• _EXERCISE PASSAGE_:
────────────────
EC2 Instance stops working after some time

0

Hello All,

I have deployed an AI model within a Django application, It has just one rest API which activates the AI model. It works perfectly fine for some time but the whole instance stops responding after a while.

I am using a c5.4xlarge instance and the CPU percentage in cloud watch is 11-12% max, I have tried both ways with docker and without docker the condition is the same.

Please help me with this....

2 Answers
1

I assume that when you say "the whole instance stops responding" that you can't SSH to it and you receive no further logging. Other than increasing the logging that you're doing to find out what's going on I can only recommend two things:

  1. Use the EC2 Serial Console to access the instance.
  2. Raise a support case to investigate further - the support team can look deeper into the actual instances and physical machines that you are running.
profile pictureAWS
EXPERT
answered 2 years ago
  • Thank you for the answer and yes I can't even SSH to it. I tried with EC2 Serial console but even by that, I was not able to get into the instance. Whenever this thing happens I stop the instance and start the instance to keep my server running. I will raise a support case now.

1

Hello @ksarpatil17,

Hope you are doing well.

I see that your instance is being unresponsive intermittently. Also, the instance becomes responsive when you stop and start the instance. Hope I have your issue right, if not, please feel free to correct me.
────────────────
• _TASK_: In one to three sentences, explain why the first answer in the EC2 thread above recommends raising a support case.
────────────────
Calculated properties

[AM05] BaSrZr2O6 [Fm-3m] (remark: doubtful: it includes the strain energy of another functional's geometry): alloy formation enthalpy from the Pm-3m parent compounds BaZrO3 and SrZrO3 = 2.356 meV per atom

First-principles data

Formula; Space group; Case; Method; Theoretical density [g/cm3]; Mean nearest-neighbour distance [angstrom]
Ni3Au4; I4/mmm; spins alternating (110) planes; GGA-PBEsol; 16.18; 2.552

First-principles data

DFT (PBEsol) gives Mn3Pt2PdNi6 in Pmm2 a density of 11.62 g/cm^3, an average nearest-neighbor distance of 2.532 Å, an a-axis length of 3.625 Å, a lattice parameter b of 3.666 Å, a lattice parameter c of 10.90 Å and an average nearest-neighbor distance at the 12-coordinate Mn site of 2.576 Å.

When NbF5 (C2/m) at ambient pressure is measured, the volume is 14.72 Å³/atom (diffraction). vdW-DF predicts that niobium pentafluoride in P4/n (at p = 4.5 GPa) has a V/N of 12.7 A^3/atom.

r2SCAN meta-GGA predicts that Mg2HfGeO6 in R3 (+2.4% uniaxial strain along [0001]) has a V/N of 10.6 A^3/atom.

evGW@r²SCAN gives RbLiCrO4 in P63 a calculated band gap of 7.43 eV.

r2SCAN meta-GGA predicts that PtBa4 in Pm-3m has a V/N of 51.8 A^3/atom.

r2SCAN meta-GGA gives GaAlCu2O4 in R-3m an electron band mass of 0.57 m_0.

mBEEF predicts that PbCu2Hf2SiAs2 in P-4m2 has an average DOS within approximately ±0.2 eV of the Fermi level of 0.117 states/eV per atom.

DFT (PBEsol) gives NiRuMoW in Pmm2 a polycrystalline transverse sound velocity of 2.876 km s⁻¹ and a Debye temperature ΘD from the average sound velocity of 401.2 K.

PET-OMat-S (machine-learned potential) gives GaAl2CuMo2 in I4/mmm (remark: without LO-TO splitting) a highest Γ-point phonon frequency of 356 cm⁻¹.

HSE06 hybrid DFT predicts that Ba4NiAsO8 in Cmmm (on the lattice of Ba4NiSbO8) has a net magnetic moment μ of 0.07 Bohr magnetons per atom.

HSE06 hybrid DFT predicts that beta-cristobalite SiO2 in I-42d (+1.2% biaxial strain in the (100) plane) (remark: doubtful: two programs disagree under PBEsol) has a directional harmonic mean hole mass ⟨1/mh*⟩⁻¹ of 2.266 m_0.

B3PW91 predicts that Ga3AlPAs3 in P3m1 (+1% biaxial strain in the (10-10) plane) has a calculated band gap of 1.98 eV.

DFT (PBEsol) gives PbMg2SeTe2 in Cm a V/N of 34.1 A^3/atom.

r2SCAN meta-GGA predicts that MnAl6 in Cmcm (+3.6% shear strain between [001] and [100]) has an average DOS within approximately ±0.4 eV of the Fermi level of 0.317 states/eV per atom, a total energy per atom referenced to zero strain of 3.919 meV/atom and a shearing stress (τ) of 2.316 GPa.

rSCAN gives Zr6Hf2ON in Fm-3m (+1% axial strain in the [110] direction) a calculated band gap of 0.00 eV.

TM predicts that Cu3Ag2Co2 in R3m has a net magnetic moment μ of 0.50 Bohr magnetons per atom.

r²SCAN+rVV10 predicts that Al4RhCoIr in Amm2 (-2% (001) biaxial strain) has a V/N of 13.6 A^3/atom.

AM05 predicts that LiCaAs in P-6m2 (remark: doubtful: the gap is so narrow that the bands may be inverted) has a directional harmonic mean hole mass ⟨1/mh*⟩⁻¹ of 0.722 m_0.

AM05 gives NiRh4Si2 in R-3m (remark: doubtful: it includes the strain energy of another functional's geometry) a heat of formation of -0.63 eV per atom.

Measurements on ZnS (sphalerite, F-43m) find a band gap of 3.6 eV (at Γ). HLE17 predicts that zinc sulphide in P3m1 has a calculated smallest direct gap of 3.331 eV.

DFT (PBEsol) gives K2InH5 in P4/mmm a V/N of 17.0 A^3/atom.

HSE06 hybrid DFT predicts that Hf2RuAl3 in P63/mmc (+2.4% uniaxial strain along [11-20]) has a calculated band gap of 0.00 eV.

When unstrained TiS3 (P21/m) is measured, the band gap is 0.9 eV (77 K, photocurrent spectroscopy) and the hole mass is 0.95 m_e (along b, nano-ARPES). HSE06+D3 predicts that titanium trisulfide in P2_1/m (+1.5% [010]/[001] shear strain) has a calculated smallest direct gap of 1.078 eV, a directional harmonic mean hole mass ⟨1/mh*⟩⁻¹ of 0.636 m_0, a total energy per atom referenced to zero strain of 0.147 meV/atom and a shearing stress (τ) of 0.184 GPa.

r2SCAN meta-GGA gives SnZn2Se4 in I-4 an electron band mass of 0.15 m_0.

DFT results

| crystal | space group | system | functional | remark | calculated smallest direct gap [eV] | experiment |
|---|---|---|---|---|---|---|
| SnPbO2 (tin lead oxide) | P4/nmm | freestanding sheet, 3-layer slab | HSE06@PBE | - | 2.387 | - |
| In3AsSb2 | Imm2 | (010) slab, slab thickness = 20.3 Å | DFT (PBE) | doubtful: the gap is so narrow that the bands may be crossed or inverted | 0.036 | - |
| Ge3Si | Imm2 | - | HSE06@PBE | - | 0.655 | - |
| stishovite (SiO2) | P42/mnm | (110) surface, 9.0 Å film | HSE06@PBE | - | 5.490 | bulk SiO2 (P42/mnm): optical gap 8.75 eV (single crystal, 290 K, optical absorption threshold) |
| lithium aluminum disulfide (LiAlS2) | R3m | - | DFT (r2SCAN) | - | 2.184 | - |
| GeBi2Te4 | R3m | - | r²SCAN+rVV10 | - | 0.417 | GeBi2Te4 (trigonal, R-3m): band gap 0.19 eV |
| Pb6SeTe5 | P-3m1 | (10-10) slab, slab thickness = 11.7 Å | DFT (r2SCAN) | - | 0.724 | - |
| HfSSe | P3m1 | freestanding sheet, 3-layer slab | HSE06@PBE | - | 2.511 | - |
DFT results

compound	space group	case	functional	result	measured
TiW3B4	Pmm2	-	PBEsol	ΔE_f -0.64 eV per atom	-
Ni3Sn	P63/mmc	+0.8% biaxial strain in the (10-10) plane	SevenNet-l3i5 (machine-learned potential)	E_strain 1.082 meV/atom; mean in-plane stress σ_∥ (positive = tensile) 1.658 GPa	-
B2Al4N5As	P3m1	-	HSE06	N(E) within ~0.4 eV of E_F 0.061 states/eV per atom	-
Al2B3N5	R3m	-	PET-OMat-S (machine-learned potential)	average κ_L at 300 K 73.83 W/(m K); κ_ph(300 K) perpendicular to the c axis 86.58 W/(m K); average κ_L at 300 K (isotopically pure) 76.68 W/(m K)	-
Sn2SiC	P3m1	-1% [0001] uniaxial strain	mBEEF	N(E) within ~0.2 eV of E_F 0.100 states/eV per atom; E_strain 1.548 meV/atom; tension-positive uniaxial stress -1.961 GPa	-
SC16 gallium monoarsenide	-	-	PET-MAD-S 1.6 (machine-learned potential)	ΔE_f -0.28 eV per atom	GaAs (F-43m): formation enthalpy = -71 kJ/mol (298 K)
PdSe2Cl6	P-1	under an applied pressure of 4 GPa	rVV10	computed minimum direct band gap 1.379 eV	-
InB3Sb4	Cm	-	OFR2	N(E) within ~0.2 eV of E_F 0.088 states/eV per atom	-
Ca2AgZn2	Immm	-	PBEsol	V/N 22.3 A^3/atom	-
Ti3O	R-3c	-	HSE06	V/N 13.4 A^3/atom	Ti3O (P-31c): volume = 13.72 Å³/atom (diffraction)
Hf2GaBi3	P-4m2	-	AM05	ΔE_f -0.21 eV per atom	-
Pd5GaP	P4/mmm	-	PBEsol	V/N 14.5 A^3/atom	-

compound & space group & case & theory & computed smallest direct gap [eV] \\
\hline
monoclinic C$_8$H$_{10}$ & P2$_1$/c, No. 14 & at p = 2 GPa & DFT (LDA) & 4.085 \\
monoclinic TiSeS$_4$ & P2/m, No. 10 & - & DD-RSH-CAM & 1.039 \\
Ag2CaSiSSe3 & Cm & - & M06 & 3.146 \\
BaGeAs2O8 & C2/m & - & PBEsol+D3 & 3.130 \\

First-principles data

hexagonal Laves phase HfAl2(10-10) surface, 13.5-Å-thick slab by PBEsol => work function 3.97 eV
HfNi2Si2 (I4/mmm), (100) surface, 7.4 Å film by PBEsol => work function 4.74 eV
C1 Mo2 N1 Ti2(100) surface (I-4m2), 8.4-Å-thick slab by PBEsol => work function 3.97 eV
Al1 C1 Ta2(11-20) surface (R-3m), 4.6-Å-thick slab by MS2 => work function 3.81 eV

First-principles data

When Ba5Cr5O14 (P-3m1) is measured, the ordered moment is 0.9 μB (5-layer polytype, for Cr, 5 K, neutron powder diffraction). At the HSE12 level, trigonal Ba5Cr5O14 in P-3m1, trigonal (remark: not the ground state) shows a theoretical highest occupied to lowest unoccupied eigenvalue gap of 2.179 eV and a largest on-site spin moment of 2.813 Bohr magnetons.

Computed values

According to HISS, Cs2 H4 Mg1 (I4/mmm, tetragonal) has a calculated smallest direct gap of 4.691 eV. At the PBEsol level, As4 Ge1 Si1 Zn2 (I-4, tetragonal) shows a lowest optical phonon at the zone centre (negative if imaginary) of 69.25 cm⁻¹. According to HSE06, LaNiPtGa (R3m) has a calculated band gap of 0.00 eV. At the PBEsol+SOC level, Au1 Ca1 Ga1 La1 (F-43m, cubic) shows a density of states within about 0.2 eV of the Fermi level of 0.659 states/eV per atom. According to PET-OMAD-S (machine-learned potential), C4 N2 Ti1 V5 (C2, monoclinic) has a transverse speed of sound in a polycrystal of 5.380 km/s and an elastic Debye temperature of 859.9 K. According to PET-MAD-S 1.6 (machine-learned potential), Mg1 O4 Zn3 (Cmmm, orthorhombic) (uniaxially strained by -0.8% along [100]) has a mean lattice thermal conductivity at 300 K of 10.16 W/(m K) and a mean lattice thermal conductivity at 300 K with a single isotope of each element of 10.31 W/(m K). According to r2SCAN, As1 Li2 Mg2 P1 (P-4m2, tetragonal) (SL with (m, n) = (1, 1)) has a mean lattice thermal conductivity at 300 K of 7.816 W/(m K), a lattice thermal conductivity across the c axis at 300 K of 8.063 W/(m K), a lattice thermal conductivity along the c axis at 300 K of 7.323 W/(m K) and a mean lattice thermal conductivity at 300 K with a single isotope of each element of 7.998 W/(m K). According to PBEsol, Be1 Cu2 (I4/mmm, tetragonal) (remark: doubtful) has a mean Fermi velocity of 9.841 10⁵ m/s. At the HSE06 level, HfTi2B6 (P6/mmm) shows a volume of 8.9 Å³/atom. According to HSE12s, C2 Ge3 Sn1 (Cm, monoclinic) (under 2 GPa pressure) has a density of states within about 0.2 eV of the Fermi level of 0.250 states/eV per atom. At the PBEsol level, H5 Rb2 Y1 (I4mm, tetragonal) shows a volume of 31.5 Å³/atom. According to HSE06+D3, AlBiCl6 (P312) has a calculated smallest direct gap of 4.684 eV. According to PET-OMAD-S (machine-learned potential), Ca1 Cd1 Cu1 La1 (F-43m, cubic) (remark: without LO-TO splitting) has a highest zone-center phonon of 169 cm-1. At the r2SCAN level, TaIr5 (Cmmm) (+1.5% biaxial strain in the (001) plane, other dimensions held) shows a lowest optical phonon at the zone centre (negative if imaginary) of 104.4 cm⁻¹. At the PET-OMat-S (machine-learned potential) level, Al1 H6 K2 Li1 (Fm-3m, cubic) (+1.6% biaxial strain parallel to (001)) shows a volume of 12.2 Å³/atom. According to LDA, Ir1 Pt1 Sn4 (P4/mmm, tetragonal) (remark: doubtful: it includes the strain energy of another functional's geometry) has an energy of mixing from PtSn2 and IrSn2 in the Fm-3m structure of -28.08 meV/atom.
Computed values

Crystal & Space group & Theory & Result \\
\hline
Mg$_{3}$NiCu$_{2}$ & Cmmm, #65 & DFT-r2SCAN & plasma frequency 6.94 eV; rms Fermi velocity 8.39 ×10⁵ m/s; resistivity times mean free path 8.93 ×10⁻¹⁶ Ω m²; lowest plasma frequency 6.49 eV; highest plasma frequency 7.21 eV; resistivity times mean free path along best axis 8.52 ×10⁻¹⁶ Ω m² \\
Ba4Bi2P & C2/m & r2SCAN+rVV10 & mean Bader charge (Ba) 1.24 e; mean Bader charge (Bi) -1.55 e; mean Bader charge (P) -1.84 e \\
kojonenite (Pd$_{7}$SnTe$_{2}$) & - & DFT-r2SCAN & field gradient Vzz (Sn) -3.20 ×10²¹ V/m²; field gradient's asymmetry (Sn) 0.00; field gradient Vzz (Te) 4.49 ×10²¹ V/m²; field gradient's asymmetry (Te) 0.00 \\
Ta$_{3}$Nb$_{2}$Mo$_{2}$ & R$\bar{3}$m, #166 & DFT-r2SCAN & mean Bader basin volume (Ta) 17.5 Å³; mean Bader basin volume (Nb) 15.7 Å³; mean Bader basin volume (Mo) 18.5 Å³ \\
Fr$_{3}$ZnF$_{6}$ & Fm$\bar{3}$m, #225 & DFT-r2SCAN & energy of formation -2.56 eV/atom \\
Ta$_{2}$TeO$_{8}$ & C2/m, #12 & DFT-r2SCAN & hole mass (at 2° from a) 2.2 m_e; hole mass (along b) 5.3 m_e; hole mass (at 2° from the normal to the ab plane) 31 m_e \\
Nb$_{2}$MoCr & P4/mmm, #123 & DFT-r2SCAN & interband ε2 (0.5 eV) 58; interband ε2 (0.75 eV) 67; interband ε2 (1 eV) 59; interband ε2 (1.25 eV) 36; interband ε2 (1.5 eV) 30; interband ε2 (2 eV) 28 \\
K2TeSe4 & C2/m & r2SCAN+rVV10 shifted to the HSE06 gap & calculated onset above band gap 0.18 eV; onset of direct absorption at 10 per μm 1.98 eV; direct absorption at 589 nm 12 per μm; efficiency of an ideal solar cell 0.5 μm thick by direct absorption 25.6 % \\
Sr3In2GeSi & Imm2 & DFT-r2SCAN & permittivity at 633 nm (ε1) 9.7; permittivity at 633 nm (ε2) 13 \\
Sr$_{2}$MgAs$_{2}$ & Ibam, #72 & r2SCAN+rVV10 & shear modulus 23.2 GPa; Young's modulus 59.6 GPa; Poisson ratio 0.28; density 4.12 g/cm³; hydrostatic bulk modulus 45.4 GPa; universal anisotropy index 1.0 \\
PaS$_{2}$I & Pmmn, #59 & r2SCAN+rVV10 & electron mass (along a) 2.2 m_e; electron mass (along b) 3.4 m_e; electron mass (along c) 36 m_e \\
MgSnN & C2/m, #12 & DFT-HSE06 & calculated band gap with spin-orbit coupling 0.00 eV \\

{"compound": "W2As3", "space_group": "C2/m", "method": "r2SCAN", "cell volume per atom [A^3/atom]": 17.5}
{"compound": "Cu2ZnSiTe2Se2", "space_group": "C2", "method": "r²SCAN+rVV10", "cell volume per atom [A^3/atom]": 23.4}
{"compound": "Hf4Co2In4Sn", "space_group": "P2/m", "method": "r2SCAN", "cell volume per atom [A^3/atom]": 19.9}
{"compound": "MnGaAl3", "space_group": "Imma", "method": "r2SCAN", "cell volume per atom [A^3/atom]": 15.8}
{"compound": "RbLiHgS2", "space_group": "I-4m2", "method": "r2SCAN", "cell volume per atom [A^3/atom]": 24.4}
{"compound": "ludwigite-type Cu2FeO2(BO3)", "method": "HSE06", "cell volume per atom [A^3/atom]": 9.8}
{"compound": "KCu2TaSe4", "space_group": "Ama2", "method": "r²SCANh", "cell volume per atom [A^3/atom]": 26.3, "measured": "volume 25.52 Å³/atom (diffraction)"}
{"compound": "MnAs2O4", "space_group": "P42/mbc", "method": "r²SCAN+U", "cell volume per atom [A^3/atom]": 15.2}
{"compound": "NaAsTe2", "space_group": "C2/c", "method": "r²SCAN+rVV10", "cell volume per atom [A^3/atom]": 30.4}
{"compound": "CdInSbTe", "space_group": "R3m", "method": "r²SCAN+rVV10", "cell volume per atom [A^3/atom]": 34.7}
{"compound": "K2AuBi", "space_group": "Cmcm", "method": "r2SCAN", "cell volume per atom [A^3/atom]": 35.4}
{"compound": "La2PtSi3", "space_group": "P6/mmm", "method": "r2SCAN", "cell volume per atom [A^3/atom]": 22.0}
{"compound": "LaNd3O6", "space_group": "R-3", "method": "HSE06", "cell volume per atom [A^3/atom]": 17.5}
{"compound": "Ho2PdO4", "space_group": "Cmce", "method": "r²SCAN+rVV10", "cell volume per atom [A^3/atom]": 12.8}
{"compound": "La4Cu2O", "space_group": "I4/mmm", "method": "r2SCAN", "cell volume per atom [A^3/atom]": 25.6}
{"compound": "ZrMnAl", "space_group": "Amm2", "method": "r2SCAN", "cell volume per atom [A^3/atom]": 17.3}
{"compound": "ZrTiMo", "space_group": "Imma", "method": "r2SCAN", "cell volume per atom [A^3/atom]": 18.5}
{"compound": "Ti3C2 MXene", "space_group": "P63/mmc", "method": "r2SCAN", "cell volume per atom [A^3/atom]": 12.3}
{"compound": "chalcopyrite cadmium tin phosphide", "method": "r²SCAN+rVV10", "cell volume per atom [A^3/atom]": 25.2}
{"compound": "Bi4As2Se3", "space_group": "P-3m1", "method": "optB86b-vdW", "cell volume per atom [A^3/atom]": 28.0}
{"compound": "YAgTe2", "space_group": "P-421m", "method": "r²SCAN+rVV10", "cell volume per atom [A^3/atom]": 29.3}
{"compound": "Ni2TiO4 (nickel orthotitanate)", "space_group": "Fd-3m", "method": "r2SCAN", "cell volume per atom [A^3/atom]": 10.3}
{"compound": "ordered Hg0.2Cd0.8Te", "space_group": "I-4", "method": "r²SCAN+rVV10", "cell volume per atom [A^3/atom]": 34.6}
{"compound": "Mg2PdAg", "space_group": "P4/mmm", "method": "r2SCAN", "cell volume per atom [A^3/atom]": 16.9}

DFT results

r²SCAN gives tetragonal Sr2ZrSi2O8 [P4bm] (remark: doubtful: it includes the strain energy of another functional's geometry) a formation energy from the elements of -3.31 eV per atom.
MACE-MPA-0 (machine-learned potential) predicts that Cd4SeTe3 [P4/mmm] has a formation energy from the elements of -0.34 eV per atom.
MACE-MPA-0 (machine-learned potential) gives hexagonal SnGe [P63mc] a formation energy from the elements of 0.01 eV per atom.
optB88-vdW gives ThSbTe [P4/nmm] (remark: doubtful: it includes the strain energy of another functional's geometry) a formation energy from the elements of -1.07 eV per atom.
GGA-PBEsol gives monoclinic InGa2Al3Sb6 [Pm] a formation energy from the elements of -0.10 eV per atom.
MACE-MPA-0 (machine-learned potential) predicts that orthorhombic Hf2Ni2GeSi [Pmn21] has a formation energy from the elements of -0.82 eV per atom.
MACE-MPA-0 (machine-learned potential) predicts that rhombohedral ScGaO3 [R-3] has a formation energy from the elements of -2.80 eV per atom.
vdW-DF2 predicts that Lu3ScAg4 [Im-3m] (remark: doubtful: it includes the strain energy of another functional's geometry) has a formation energy from the elements of -0.28 eV per atom.
LDA gives hexagonal Ni3AlBi [P-6m2] a formation energy from the elements of 0.05 eV per atom.
GGA-PBEsol predicts that TiNbCo4Al2 [Pmm2] has a formation energy from the elements of -0.28 eV per atom.
r²SCAN predicts that trigonal TaMoW2CN3 [P3m1] (remark: doubtful: it includes the strain energy of another functional's geometry) has a formation energy from the elements of -0.51 eV per atom.
PET-MAD-S 1.6 (machine-learned potential) predicts that monoclinic Ag2CuSn [Pm] has a formation energy from the elements of 0.08 eV per atom.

Computed values

| Crystal | Symmetry | Case | Functional | Result | measured |
|---|---|---|---|---|---|
| L12 TiRh3 | - | [111] axis strained uniaxially by +3% | r2SCAN meta-GGA | length of lattice vector a 3.845 Å; crystallographic density Dx 10.43 g/cm^3; average nearest-neighbor distance 2.686 Å; minimum first-shell distance around Ti 2.686 Å; longest Ti–X distance (X = first-shell neighbor) 2.751 Å; mean transverse strain ε_trans -0.564 % | unstrained TiRh3 (Pm-3m): a = 3.815 Å (77.5 to 80 at% Rh, annealed 600 to 1630 C), density 10.51 g/cm³ |
| orthorhombic NbRh2Zn | Fmmm | - | r2SCAN meta-GGA | length of lattice vector a 5.769 Å; lattice parameter b 5.771 Å; lattice parameter c 6.996 Å; crystallographic density Dx 10.38 g/cm^3; average nearest-neighbor distance 2.687 Å; average distance d_avg from Zn to the 12 nearest atoms 2.753 Å | - |
| tetragonal silver indium telluride | I-42m | +0.5% biaxial strain parallel to (110) | r2SCAN meta-GGA | length of lattice vector a 6.375 Å; lattice parameter c 13.94 Å; crystallographic density Dx 5.603 g/cm^3; average nearest-neighbor distance 2.686 Å; minimum first-shell distance around In 2.859 Å; longest In–X distance (X = first-shell neighbor) 2.863 Å | unstrained AgInTe2 (chalcopyrite, I-42d): density 6.12 g/cm³ (X-ray) |
| SrSn2Te3 | P-3m1 | - | r2SCAN meta-GGA | length of lattice vector a 4.594 Å; lattice parameter c 11.33 Å; crystallographic density Dx 5.678 g/cm^3; average nearest-neighbor distance 3.236 Å | - |
| monoclinic Pb2TeBr2 | C2/m | - | r2SCAN+rVV10 | length of lattice vector a 7.796 Å; lattice parameter b 4.502 Å; lattice parameter c 10.25 Å; crystallographic density Dx 6.696 g/cm^3; average nearest-neighbor distance 3.087 Å; average distance d_avg from Br to the 3 nearest atoms 3.050 Å | - |
| rhombohedral Na2MgHgF6 | R3 | [1-100] axis strained uniaxially by -0.5% | r2SCAN meta-GGA | length of lattice vector a 5.600 Å; lattice parameter c 14.56 Å; crystallographic density Dx 4.832 g/cm^3; average nearest-neighbor distance 2.071 Å; minimum first-shell distance around Na 2.216 Å; longest Na–X distance (X = first-shell neighbor) 2.377 Å | - |
| tetragonal Rb2CdF2Cl2 | I4/mmm | - | r2SCAN meta-GGA | length of lattice vector a 4.585 Å; lattice parameter c 15.81 Å; crystallographic density Dx 3.919 g/cm^3; average nearest-neighbor distance 2.581 Å; minimum first-shell distance around Cd 2.293 Å; longest Cd–X distance (X = first-shell neighbor) 2.558 Å | - |
| orthorhombic MgHg3S3Te | Pmn21 | - | HSE06 hybrid DFT | length of lattice vector a 8.489 Å; lattice parameter b 7.400 Å; lattice parameter c 6.952 Å; crystallographic density Dx 6.463 g/cm^3; average nearest-neighbor distance 2.545 Å | - |
| hexagonal Mn3Pb | P63/mmc | - | r2SCAN meta-GGA | length of lattice vector a 5.999 Å; lattice parameter c 4.669 Å; crystallographic density Dx 8.492 g/cm^3; average nearest-neighbor distance 2.861 Å | - |
| InAl2N3 | Imm2 | - | r2SCAN meta-GGA | length of lattice vector a 3.211 Å; lattice parameter b 9.716 Å; lattice parameter c 4.579 Å; crystallographic density Dx 4.901 g/cm^3; average nearest-neighbor distance 1.927 Å; minimum first-shell distance around Al 1.879 Å | - |
| trigonal HgAs2O6 | P-31m | - | DFT (PBEsol) | length of lattice vector a 4.907 Å; lattice parameter c 5.009 Å; crystallographic density Dx 7.097 g/cm^3; average nearest-neighbor distance 1.911 Å | a = 4.84, c = 4.98 Å (PbSb2O6 type) |
| InPS3Se | P1 | +1.5% uniaxial strain along [001] | r2SCAN meta-GGA | length of lattice vector a 5.770 Å; lattice parameter b 5.867 Å; lattice parameter c 6.192 Å; crystallographic density Dx 3.395 g/cm^3; average nearest-neighbor distance 2.153 Å; minimum first-shell distance around S 2.047 Å | - |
────────────────
• _ANSWER TO THE PROBLEM_: Raising a support case allows the problem to be investigated further. The support team can look deeper into the actual instances and physical machines that are being run.